Interdisciplinary Poetics: Migration, Earth, and Empire

  Рет қаралды 135

Asian American Writers' Workshop

Asian American Writers' Workshop

Жыл бұрын

On Thursday, June 15, we hosted a reading and roundtable on interdisciplinary approaches to migration, earth, empire, and mental health featuring Filipinx poets Angela Peñaredondo, Jan-Henry Gray, Jen Soriano, and Christine Imperial! We witnessed each poet’s work and had a moderated conversation with Kay Ulanday Barrett centering sounds and textures of interdisciplinary writing as well as the intuitive and dissonant outcomes of this interweaving.
ANGELA PEÑAREDONDO is a writer, artist, and assistant professor of Creative Writer. Peñaredondo is the author of nature felt but never apprehended (Noemi Press), All Things Lose Thousands of Times (Inlandia Institute, Winner of Hillary Gravendyk Regional Prize) and the chapbook, Maroon (Jamii Publications). Their work has appeared in The Academy of American Poets, Pleiades Magazine, Michigan Quarterly Review, Southern Humanities Review and elsewhere. They received fellowships from Hedgebrook, Kundiman, and Macondo; and awards from TinHouse, Community of Writers and others. They are based in unceded lands of the Tongvan, Serrano and Tataviam nations with their partner and many cramped, wild plants. You can find them at angelapenaredondo.com and @domainedenarwhal
CHRISTINE IMPERIAL is a PhD Cultural Studies student at UC Davis where she was awarded the Dean’s Distinguished Graduate Fellowship.
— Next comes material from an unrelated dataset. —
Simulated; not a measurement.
{"material": "Re2C", "structure_type": "space group P6_3/mmc", "space_group": "P6_3/mmc (194)", "method": "Plane-wave PAW DFT, on a perfect, fully ordered crystal. r²SCAN, PBEsol and RPBE each relaxed it at 0 K within its space group, and searched its primitive cell for a lower electronic or magnetic state. Each keeps its own lattice. The main method is r²SCAN, whose lattice and moments any further method takes, with no such search. Spin–orbit coupling is left out unless it's named. The values are thermal means at 295 K over the interpolated bands' Fermi surface, of both spins. ρλ is the resistivity times the mean free path if every state has the same path, and at equal specularity and reflection a lower one usually means that walls and grain boundaries cost less. Its mean is that of the mean conductivity. The ballistic conductance is per area of the named plane. Sheets are counted in the double-zone scheme where the space group sticks bands together. These values have no lab check of their own.", "conventional_cell_by_method": {"r²SCAN": {"a_A": 2.8464, "c_A": 9.8447}, "PBEsol": {"a_A": 2.8346, "c_A": 9.8245}, "RPBE": {"a_A": 2.8692, "c_A": 9.9275}}, "primitive_cell_in_r²SCAN": {"vectors_A": [[2.8464, 0.0, 0.0], [-1.4232, 2.4651, 0.0], [0.0, 0.0, 9.8447]], "fractional_sites": [["Re", 0.3333, 0.6667, 0.6083], ["Re", 0.6667, 0.3333, 0.1083], ["Re", 0.6667, 0.3333, 0.3917], ["Re", 0.3333, 0.6667, 0.8917], ["C", 0.3333, 0.6667, 0.25], ["C", 0.6667, 0.3333, 0.75]]}, "by_method": {"r²SCAN": {"rho_lambda_1e-16_ohm_m2": {"along a": 16.1, "along c": 6.73, "mean": 11.0}, "ballistic_conductance_1e15_S_m2": {"(0001)": 0.904, "(10-10)": 0.504, "(11-20)": 0.501, "(10-11)": 0.564, "mean over all planes": 0.683}, "area_of_both_spins_per_A2": 27.8, "mean_speed_1e5_m_s": 8.63, "states_per_eV_and_atom": 0.232}, "PBEsol": {"rho_lambda_1e-16_ohm_m2": {"along a": 15.7, "along c": 6.6, "mean": 10.8}, "ballistic_conductance_1e15_S_m2": {"(0001)": 0.922, "(10-10)": 0.514, "(11-20)": 0.511, "(10-11)": 0.576, "mean over all planes": 0.696}, "area_of_both_spins_per_A2": 28.4, "mean_speed_1e5_m_s": 8.35, "states_per_eV_and_atom": 0.241}, "RPBE": {"rho_lambda_1e-16_ohm_m2": {"along a": 16.2, "along c": 6.79, "mean": 11.1}, "ballistic_conductance_1e15_S_m2": {"(0001)": 0.897, "(10-10)": 0.501, "(11-20)": 0.497, "(10-11)": 0.561, "mean over all planes": 0.678}, "area_of_both_spins_per_A2": 27.6, "mean_speed_1e5_m_s": 8.03, "states_per_eV_and_atom": 0.253}, "r²SCAN with spin–orbit coupling": {"rho_lambda_1e-16_ohm_m2": {"along a": 16.1, "along c": 6.88, "mean": 11.1}, "ballistic_conductance_1e15_S_m2": {"(0001)": 0.885, "(10-10)": 0.505, "(11-20)": 0.501, "(10-11)": 0.56, "mean over all planes": 0.675}, "area_of_both_spins_per_A2": 27.5, "mean_speed_1e5_m_s": 8.31, "states_per_eV_and_atom": 0.237}, "LAK": {"rho_lambda_1e-16_ohm_m2": {"along a": 16.2, "along c": 6.87, "mean": 11.2}, "ballistic_conductance_1e15_S_m2": {"(0001)": 0.886, "(10-10)": 0.497, "(11-20)": 0.495, "(10-11)": 0.556, "mean over all planes": 0.671}, "area_of_both_spins_per_A2": 27.4, "mean_speed_1e5_m_s": 8.76, "states_per_eV_and_atom": 0.224}, "TASK": {"rho_lambda_1e-16_ohm_m2": {"along a": 16.1, "along c": 6.72, "mean": 11.0}, "ballistic_conductance_1e15_S_m2": {"(0001)": 0.905, "(10-10)": 0.502, "(11-20)": 0.499, "(10-11)": 0.563, "mean over all planes": 0.682}, "area_of_both_spins_per_A2": 27.8, "mean_speed_1e5_m_s": 9.05, "states_per_eV_and_atom": 0.221}, "HSE06": {"rho_lambda_1e-16_ohm_m2": {"along a": 16.4, "along c": 6.84, "mean": 11.2}, "ballistic_conductance_1e15_S_m2": {"(0001)": 0.888, "(10-10)": 0.494, "(11-20)": 0.49, "(10-11)": 0.553, "mean over all planes": 0.671}, "area_of_both_spins_per_A2": 27.3, "mean_speed_1e5_m_s": 9.81, "states_per_eV_and_atom": 0.2}}, "mean_rho_lambda": {"range_across_methods_as_percent_of_their_mean": 3.7, "over_copper's_in_the_same_functional": {"r²SCAN": 1.67, "PBEsol": 1.65, "RPBE": 1.6, "r²SCAN with spin–orbit coupling": 1.69, "LAK": 1.69, "TASK": 1.67, "HSE06": 1.7}}, "sheets_in_r²SCAN_at_0_K_with_at_least_1_percent_of_the_area": [{"copies": 1, "form": "open", "percent_of_the_area": 57.0, "mean_speed_1e5_m_s": 8.91}, {"copies": 1, "form": "closed, around electrons", "percent_of_the_area": 43.0, "mean_speed_1e5_m_s": 8.23}], "percent_of_the_projected_states_within_0.1_eV_of_the_Fermi_level_in_r²SCAN": {"Re s": 1, "Re p": 1, "Re d": 87, "C p": 11}, "run_times": ["r²SCAN relaxation of the crystal, with a search for lower electronic states, in the DFT code (6 atoms): 59 s on 32 vCPUs (AMD EPYC 9755).", "PBEsol relaxation of the crystal, with a search for lower electronic states, in the DFT code (6 atoms): 23 s on 32 vCPUs (AMD EPYC).", "RPBE relaxation of the crystal, with a search for lower electronic states, in the DFT code (6 atoms): 30 s on 32 vCPUs (AMD EPYC).", "r²SCAN Fermi surface, in the DFT code (6 atoms): 12 s on 16 vCPUs (AMD EPYC).", "PBEsol Fermi surface, in the DFT code (6 atoms): 18 s on 16 vCPUs (Intel Xeon).", "RPBE Fermi surface, in the DFT code (6 atoms): 7 s on 16 vCPUs (AMD EPYC).", "r²SCAN with spin–orbit coupling Fermi surface, in the DFT code (6 atoms): 28 s on 16 vCPUs (AMD EPYC).", "LAK Fermi surface, in the DFT code (6 atoms): 9 s on 16 vCPUs (AMD EPYC).", "TASK Fermi surface, in the DFT code (6 atoms): 9 s on 16 vCPUs (AMD EPYC).", "HSE06 Fermi surface, in the DFT code (6 atoms): 52 s on 16 vCPUs (AMD EPYC 9755)."]}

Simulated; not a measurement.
{"formula": "SrHI3O9", "space_group": "P2_1/c", "property": "relaxed structure and ground state", "method": {"name": "LDA", "program": "dft", "in_general": "The crystal is relaxed with density functional theory in a plane-wave PAW code, using LDA, the local density approximation, with spin. DFT starts from a learned potential's guess (PET-MAD or PET-OMat) where that lies near the starting structure, and from the starting structure too where the guess goes far. A few collinear magnetic orders are tried wherever a moment survives, and the relaxation keeps the starting symmetry unless such an order lowers it. All this is at 0 K, for perfectly ordered crystals, without zero-point energy, spin–orbit coupling, a Hubbard U or long-range dispersion forces.", "caveats": ["Its PAW files were made for PBE, and in tests two programs' LDA formation energies typically differed by 0.01 eV per atom, and by 0.02 in oxides."]}, "structure": {"cell": {"a": 6.821, "b": 15.524, "c": 7.149, "beta": 93.26}, "sites": [["Sr", "4e", 0.2422, 0.0412, 0.3845], ["H", "4e", 0.0345, 0.6303, 0.8024], ["I", "4e", 0.1423, 0.2298, 0.0333], ["I", "4e", 0.2658, 0.5268, 0.3926], ["I", "4e", 0.3833, 0.6854, 0.8475], ["O", "4e", 0.1151, 0.5161, 0.1776], ["O", "4e", 0.137, 0.1858, 0.2771], ["O", "4e", 0.1544, 0.1601, 0.6301], ["O", "4e", 0.1662, 0.0596, 0.029], ["O", "4e", 0.169, 0.6113, 0.7499], ["O", "4e", 0.2132, 0.7421, 0.457], ["O", "4e", 0.4137, 0.2202, 0.0197], ["O", "4e", 0.4393, 0.6116, 0.0381], ["O", "4e", 0.4862, 0.0273, 0.8134]], "relaxed_in": "LDA", "starting_structure": "a calculated one from the Open Quantum Materials Database", "before_relaxation": {"space_group": "P2_1/c", "cell": {"a": 6.987, "b": 15.782, "c": 7.273, "beta": 93.35}, "sites": [["Sr", "4e", 0.2431, 0.0421, 0.3818], ["H", "4e", 0.044, 0.6308, 0.8079], ["I", "4e", 0.1469, 0.2299, 0.0326], ["I", "4e", 0.2676, 0.5269, 0.3857], ["I", "4e", 0.3812, 0.6879, 0.8569], ["O", "4e", 0.1152, 0.5178, 0.1747], ["O", "4e", 0.1366, 0.1853, 0.27], ["O", "4e", 0.1562, 0.1611, 0.6247], ["O", "4e", 0.1704, 0.0576, 0.0233], ["O", "4e", 0.1725, 0.6124, 0.7589], ["O", "4e", 0.215, 0.7399, 0.4627], ["O", "4e", 0.4126, 0.218, 0.0163], ["O", "4e", 0.4408, 0.6156, 0.046], ["O", "4e", 0.4823, 0.0265, 0.8063]]}}, "values": {"volume_Å3_per_atom": 13.5, "density_g_per_cm3": 5.39, "formation_energy_eV_per_atom": -1.167, "band_gap_eV": 2.96, "least_direct_gap_eV": 2.98, "magnetic_order": "none"}, "notes_on_the_results": {"notes": ["Relaxed SrHI₂O₆(IO₃): space group P2_1/c, 56 atoms in the primitive cell, 13.50 Å³ per atom, 5.39 g/cm³", "Neighbours: Sr has 9 O at 2.47 to 2.91 Å [1 more O at 3.41 Å]. H has 1 O at 1.05 Å, and faces 1 O at 1.48 Å (O–H···O 177°). I1 has 5 O (3 at 1.84 to 1.87 and 2 at 2.25 to 2.44 Å) [IO₃ trigonal pyramid]. I2 has 3 O (2 at 1.81 and 1 at 1.84 Å) [IO₃ trigonal pyramid]. I3 has 4 O (3 at 1.80 to 1.96 and 1 at 2.20 Å). O1 has 1 I at 1.81 Å and 2 Sr at 2.48 Å. O2 has 2 I at 1.87 and 2.25 Å and 1 Sr at 2.47 Å. O3 has 1 H at 1.48 Å on another atom, 1 I at 1.84 Å and 1 Sr at 2.64 Å. O4 and O9 have 1 I at 1.81 to 1.84 Å and 1 Sr at 2.58 to 2.62 Å. O5 has 1 H at 1.05 Å, 1 I at 1.96 Å and 1 Sr at 2.59 Å. O6 and O7 have 2 I (1 at 1.82 to 1.87 and 1 at 2.20 to 2.44 Å) (122 to 136° apart). O8 has 1 I at 1.80 Å and 2 Sr at 2.47 and 2.91 Å. The shortest Sr–Sr distance is 3.99 Å.", "Formation energy: −1.167 eV per atom, from fcc Sr (space group Fm-3m), H₂ molecules, solid I₂ (space group Cmce) and O₂ molecules.", "Magnetism: no moments survive from a start with parallel spins.", "Band gap (LDA): 2.96 eV, indirect, from a point near k = (0.22, 0, 0.11) to the zone-boundary point k = (0.5, 0, 0). At their nearest, the two edges' k-points lie 0.27 Å⁻¹ apart. The least direct gap is 2.98 eV, at the zone-boundary point k = (0.5, 0, 0). Here k is in the reciprocal axes of the conventional cell."]}, "run_times": {"this_calculation": ["The learned potential PET-MAD, first guess at the structure, which DFT may not use (56 atoms): 27 s on 4 vCPUs (AMD EPYC).", "LDA single point, 2 runs (56 atoms): 20 s (56 k-points) and 61 s (16 k-points, spin-polarised) on 16 vCPUs (AMD EPYC).", "LDA relaxation (56 atoms, 16 k-points, 9 steps): 59 s on 16 vCPUs (AMD EPYC).", "LDA single point with band energies, 2 runs (56 atoms, 16 k-points): 26 s (bands at 47 k-points) and 68 s (bands at 30 k-points) on 16 vCPUs (AMD EPYC).", "Together these used 64 vCPU-minutes."]}}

Her first book Mistaken for an Empire is published with Mad Creeks Books, an imprint of the Ohio State University, as the 2021 Gournay Prize Winner. She holds an MFA in Creative Writing from the California Institute of the Arts. At CalArts, she was the 2020 Emi Kuriyama Thesis winner and a 2020-2021 REEF Fellow. Her work has been published in Poets & Writers, POETRY, Inverted Syntax, TLDTD, among others.
JEN SORIANO (she~they) is a Filipinx writer and movement builder who has long worked at the intersection of grassroots organizing, narrative strategy, and art-driven social change. Jen has won the International Literary Award for Creative Nonfiction, the Fugue Prose Prize, and fellowships from Hugo House, Vermont Studio Center, Artist Trust, and the Jack Jones Literary Arts Retreat. Jen is also an independent scholar and performer, author of the chapbook “Making the Tongue Dry,” and co-editor of Closer to Liberation: A Pina/xy Activist Anthology. Originally from a landlocked part of the Chicago area, Jen now lives with her family in Seattle, near the Duwamish River and the Salish Sea. Her debut essay collection Nervous, will be published August 22, 2023 by Amistad Books.
JAN-HENRY GRAY is the author of Documents (BOA Editions, Ltd.), selected by D.A. Powell as the winner A. Poulin, Jr. Poetry Prize and the chapbook Selected Emails (speCt! Books). He’s received fellowships from Kundiman, Undocupoets, and the Cooke Foundation. He was born in the Philippines and has lived in San Francisco, Seattle, Chicago, and Brooklyn. He is an Assistant Professor at Adelphi University in New York.
KAY ULANDAY BARRETT is a poet, essayist, cultural strategist, and A+ napper. They are the winner of the 2022 Foundation for Contemporary Arts Cy Twombly Award for Poetry, a winner of the 2022 Next Book Residency with Tin House, and a recipient of a 2020 James Baldwin Fellowship at MacDowell. Their second book, More Than Organs (Sibling Rivalry Press, 2020) received a 2021 Stonewall Honor Book Award by the American Library Association and is a 2021 Lambda Literary Award Finalist. They have featured at The United Nations, The Lincoln Center, The Hemispheric Institute, Symphony Space, The Ford Foundation, Brooklyn Museum, Princeton, Columbia University, Yale, Manchester PRIDE, Sesame Street, & more. Their contributions are found in The New York Times, Poetry Magazine, Colorlines, Literary Hub, The Advocate, Al Jazeera, NYLON, Vogue, The Rumpus, The Lily, and elsewhere. For more info: kaybarrett.net
This event will be streamed on Zoom Webinar. Please RSVP to receive a Zoom link via email in advance of the event. The event will be uploaded to the AAWW KZfaq channel at a future date.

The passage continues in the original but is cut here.